List the three actions that, according to the passage on the costs of unit testing below, could make up the answer instead of “improve the existing tests and/or add more”.

### Document text
****

There are other costs, some general, and some unique to particular organizations. But the four above are the ones that I’ve consistently seen since unit testing became popular (yes, there was a time we wrote entire working - well, “working”, I include Outlook in this set - applications without any unit tests at all).

A counter to every one of the above points is, “well, those are characteristics of bad tests (or bad testing frameworks), why not just make your tests good?” The point is, that’s not free either. There are absolutely times when it’s worthwhile to spend the time to improve a particular test rather than just deleting it, but there are times when that’s not the case. I’ve seen ample evidence that, in the absence of significant work and time, tests become “bad” in the sense that they fall prey to one or more of the above pathologies. Sometimes that work and time is best spent improving the tests themselves (or the testing frameworks, or the infrastructure on which the tests run); sometimes it’s best spent elsewhere.

Given that, the above gives us a simple scaffolding to help us think about how to apply some cost-benefit analysis to a particular test. Very often we’ll write tests as a harness to make sure our code is working - is it worth keeping those tests around? How are the tests impacting the perceived confidence about the code under test - is high confidence warranted? If not, could we delete the test? Similarly, maybe you’re refactoring an important code path that has test coverage, but the coverage is old and is causing you grief as you refactor. Is it worth thinking about how to refactor the tests before refactoring the code, or is it worth adding better observability and alerting, and removing the tests as you refactor? Either answer is possibly correct - you need to use good judgment here. But the answer isn’t automatically “improve the existing tests and/or add more” - it could be “improve some tests, add some monitoring, remove some tests.”

Nothing will be completely black and white. The answer to every interesting problem is “it depends.” We should embrace that ambiguity and shy away from absolutes - unit tests are neither good nor bad in the abstract, quantity of unit tests isn’t an absolute measure of anything other than quantity of unit tests, and we shouldn’t value adding a test more or less than we value consciously deciding not to add one, or to remove one.

****

### Listed records
First-principles data

the Ce-La-Ru compound CeLaRu₄ in F4̄3m, No. 216 was studied in DFT-PBEsol, where its volume per atom equals 18 A^3/atom.

AlSn in P63/mmc was studied in PET-MAD-S 1.6 (machine-learned potential), where its volume per atom equals 23 A^3/atom.

MgCdMn2O4 in Pm was studied in MACE-MPA-0 (machine-learned potential), where its volume per atom equals 14 A^3/atom.

When Sc2O3 (Ia-3) is measured, the volume is 11.96 Å³/atom (diffraction). Within DFT-r2SCAN, Sc₂O₃ (scandium oxide) in R3̄c, No. 167 is found to have a volume per atom of 12 A^3/atom.

Experimentally, LaGaO3 (Pnma) has a volume of 11.78 Å³/atom (diffraction). Within DFT-PBE, LaGaO₃ (lanthanum gallium oxide) in I4/mcm, No. 140 is found to have a volume per atom of 12 A^3/atom.

Experiment gives NbSnS2 (P63/mmc) at ambient pressure a volume of 20.78 Å³/atom (diffraction). Within DFT-PBEsol, NbSnS2 in P63/mmc (at 3 GPa) is found to have a volume per atom of 20 A^3/atom.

****

### Exercise result
- improve some tests
- add some monitoring
- remove some tests